Unlike you, whose first instinct - however well reigned in for fear of being caught - is to vandalize the property of someone you hate, I'm more inclined to either roll my eyes, or actually communicate. I do appreciate your so nicely illustrating the shrill, tantrum-like thought process that drives so much of the politics on the left. It's entirely about rudderless emotions, drama, and cheap, sophomoric, fair-weather outrage that's anything but constructive... and shows that the pretense of disliking partisanship is completely disengenuous. It's true of you, and it's true of the current presidential candidate from the left. Hot air. It's not about getting anything done, it's entirely about how much you don't like someone else. "Change We Can Believe In" is the most empty bit of meaningless rhetoric I've ever heard, since it avoids, at all costs, any actual specificity lest the people that utter it get caught showing the real foundation of their idealogy. No need to of course, since the portrait you painted of how your brain works when exposed to nothing more than the name of a political opponent handily demonstrates the actual nature of most political thinking on the left: it's about actual hate, or about craven pandering to that hate as a way to power.
Don't disappoint your bird dog. Go to the range.
OK....you know, I see this "correlation != causation" any time something comes up. These researchers did not say it was caused by it. They said it was linked. They said there was a correlation, not causation. What's the cause of road rage? Idiots who think they own the road. Guess what, these are the same people that tend to festoon their car with this crap, thus a correlation between crap on cars and road rage incidents. Insightful my ass....

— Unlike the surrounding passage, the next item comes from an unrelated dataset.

[0.722161, 7.079565, 11.610862], [2.173317, 0.792522, 10.938966], [0.722739, 3.214502, 10.261455], [2.173317, 5.633469, 9.543272], [0.719566, 8.044149, 8.871292], [2.173317, 1.763467, 8.240233], [0.735236, 4.212623, 7.466201], [2.173317, 6.609847, 6.792371], [0.728907, 0.351747, 6.112885], [3.623751, 5.167141, 16.991395], [5.075208, 0.845041, 18.216839], [3.624168, 3.183382, 18.87192], [5.074958, 5.659144, 19.408882], [3.623289, -0.668205, 20.146773], [5.075285, 1.731628, 20.921568], [3.622067, 4.190627, 21.53898], [5.070216, 6.616771, 22.169313], [3.623523, 1.175902, 0.434523], [5.072422, 3.585163, 1.063014], [3.610742, 6.039574, 1.681288], [5.07361, 8.459381, 2.440405], [3.625046, 2.103037, 3.225465], [5.088624, 4.62845, 3.695081], [3.624424, 6.945422, 4.364804], [5.102331, 2.693568, 5.595471], [5.075496, 7.525084, 16.37903], [3.624362, 1.286697, 15.79037], [5.075716, 3.660166, 15.055983], [3.624276, 6.090587, 14.313236], [5.075769, -0.171847, 13.681374], [3.623982, 2.236335, 13.014487], [5.07427, 4.653171, 12.284901], [3.624473, 7.079565, 11.610862], [5.074332, 0.788525, 10.949711], [3.623895, 3.214502, 10.261455], [5.066446, 5.625722, 9.53758], [3.627068, 8.044149, 8.871292], [5.081767, 1.766594, 8.25201], [3.611398, 4.212623, 7.466201], [5.070805, 6.594347, 6.790045], [3.617728, 0.351747, 6.112885], [6.527115, 5.168799, 16.989608], [7.979022, 0.845041, 18.216839], [6.527115, 3.182113, 18.864273], [7.979272, 5.659144, 19.408882], [6.527115, -0.673669, 20.143229], [7.978945, 1.731628, 20.921568], [6.527115, 4.190219, 21.528611], [7.984014, 6.616771, 22.169313], [6.527115, 1.165411, 0.416869], [7.981808, 3.585163, 1.063014], [6.527115, 6.064098, 1.654292], [7.98062, 8.459381, 2.440405], [6.527115, 2.125973, 3.177216], [7.965606, 4.62845, 3.695081], [6.527115, 6.966322, 4.366811], [7.951899, 2.693568, 5.595471], [7.978734, 7.525084, 16.37903], [6.527115, 1.286899, 15.791071], [7.978514, 3.660166, 15.055983], [6.527115, 6.09016, 14.311317], [7.978461, -0.171847, 13.681374], [6.527115, 2.235648, 13.017354], [7.97996, 4.653171, 12.284901], [6.527115, 7.074058, 11.607397], [7.979898, 0.788525, 10.949711], [6.527115, 3.214091, 10.275214], [7.987784, 5.625722, 9.53758], [6.527115, 8.036799, 8.883765], [7.972463, 1.766594, 8.25201], [6.527115, 4.218872, 7.515796], [7.983425, 6.594347, 6.790045], [6.527115, 0.320575, 6.170374]]}}, {"cell": "Σ9(221) tilt boundary with one Ge", "site": "in place of one Ag, 0.1 Å from site 2, with like sites only 2.90 Å apart, 10 neighbours at 2.63–2.95 Å and the next at 3.78", "energy_from_the_grain_eV": -0.052, "k_mesh": [4, 4, 2], "energy_eV": -726672.4757770485, "stress_GPa": [[0.7969, -0.0, -0.0], [-0.0, -0.0835, -0.0967], [-0.0, -0.0967, -0.044]], "total_site_moment_bohr_magnetons": 0.0, "start_made_by": "relaxation in the learned potential PET-OMat", "start_angstrom": {"symbols": ["Ag", "Ag", "Ag", "Ag", "Ag", "Ag", "Ag", "Ag", "Ag", "Ag", "Ag", "Ag", "Ag", "Ag", "Ag", "Ag", "Ag", "Ag", "Ag", "Ag", "Ag", "Ag", "Ag", "Ag", "Ag", "Ag", "Ag", "Ag", "Ag", "Ag", "Ag", "Ag", "Ag", "Ag", "Ag", "Ag", "Ag", "Ag", "Ag", "Ag", "Ag", "Ag", "Ag", "Ag", "Ag", "Ag", "Ag", "Ag", "Ag", "Ag", "Ag", "Ag", "Ag", "Ag", "Ag", "Ag", "Ag", "Ag", "Ag", "Ag", "Ag", "Ag", "Ag", "Ag", "Ag", "Ag", "Ge", "Ag", "Ag", "Ag", "Ag", "Ag", "Ag", "Ag", "Ag", "Ag", "Ag", "Ag", "Ag", "Ag", "Ag", "Ag", "Ag", "Ag", "Ag", "Ag", "Ag", "Ag", "Ag", "Ag", "Ag", "Ag", "Ag", "Ag", "Ag", "Ag"], "cell": [[8.707596, 0.0, 0.0], [0.0, 8.707596, 0.0], [0.0, -0.87076, 22.539511]], "positions": [[0.734845, 5.135279, 16.964096], [2.173317, 0.903196, 18.191129], [0.731894, 3.231857, 18.890127], [2.173317, 5.723647, 19.377728], [0.716258, -0.608678, 20.102133], [2.173317, 1.774564, 20.917112], [0.726251, 4.261097, 21.526593], [2.173317, 6.685097, 22.14018], [0.719737, 1.223442, 0.406295], [2.173317, 3.649036, 1.047239], [0.721008, 6.112983, 1.654], [2.173317, 8.512574, 2.428579], [0.723304, 2.180347, 3.167461], [2.173317, 4.658464, 3.712446], [0.722385, 6.996352, 4.355057], [2.173317, 2.665496, 5.584036], [2.173317, 7.507642, 16.421779], [0.721999, 1.223939, 15.762339], [2.173317, 3.60584, 15.04742], [0.719507, 6.061343, 14.33223], [2.173317, -0.227393, 13.68319], [0.720495, 2.180731, 13.01112], [2.173317, 4.611565, 12.30233], [0.721084, 7.029873, 11.621178], [2.173317, 0.739671, 10.951237], [0.720991, 3.172202, 10.28672], [2.173317, 5.588286, 9.554438], [0.722037, 7.993846, 8.885402], [2.173317, 1.737902, 8.260324], [0.721353, 4.168255, 7.518414], [2.173317, 6.538138, 6.776538], [0.722467, 0.306583, 6.196442], [3.61179, 5.135279, 16.964096], [5.089332, 0.95239, 18.183363], [3.61474, 3.231857, 18.890127], [5.061359, 5.737179, 19.374932], [3.630376, -0.608678, 20.102133], [5.069963, 1.786717, 20.924121], [3.620383, 4.261097, 21.526593], [5.075578, 6.682002, 22.143506], [3.626897, 1.223442, 0.406295], [5.075545, 3.65029, 1.05738], [3.625626, 6.112983, 1.654], [5.075738, 8.512497, 2.431668], [3.62333, 2.180347, 3.167461], [5.076666, 4.658722, 3.716574], [3.624249, 6.996352, 4.355057], [5.075885, 2.663111, 5.584752], [5.092527, 7.478114, 16.48882], [3.624635, 1.223939, 15.762339], [5.069318, 3.602315, 15.047922], [3.627127, 6.061343, 14.33223], [5.075981, -0.238781, 13.701982], [3.626139,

Actually, if someone is over taking you, your supposed to maintain your speed and not alter your driving so the person making the affirmative move can gage a course of action. By slowing down, you could be closing their escape route if something is coming and putting yourself at a greater risk of an accident.
In Ohio, it is actually part of the law that the vehicle being overtaken is to maintain a constant speed (PDF warning, see the page marked as 36 if you had the book, it should be somewhere on page 42 according to the PDF). It is possible for you to be cited if you don't as well as become partially at fault if an accident occurs. Missouri and TX have the same laws. or at least they did when I was there.
But this is all pointless in this particular situation because the guy was behind me, then I saw his hood out of me left eye, he seemed to be going about 15 mph faster then me, and he came into my lane at that time. If I hadn't reacted, we should have hit somewhere with his front door at my my front tire. I moved over and saw him continuing into my lane and passing then I saw the other car and hit the brakes. By the time he was clear of me enough that I could come back into my lane, the oncoming car had already passed. It all happened faster then it would take you to read this, literally a matter of seconds. I'm serious, it was so close that a half second off for either of us could have resulted in either him hitting me or the oncoming car. It was that close.
I understand your situation, and I'd be angry too. But what you did is pretty much the definition of road rage. Better to take the plate number, the car's description, and then call the cops. It's their job, not yours. And keep in mind: you could end up leaving your kids without a father, as plenty of people are happy to kill you for chewing them out.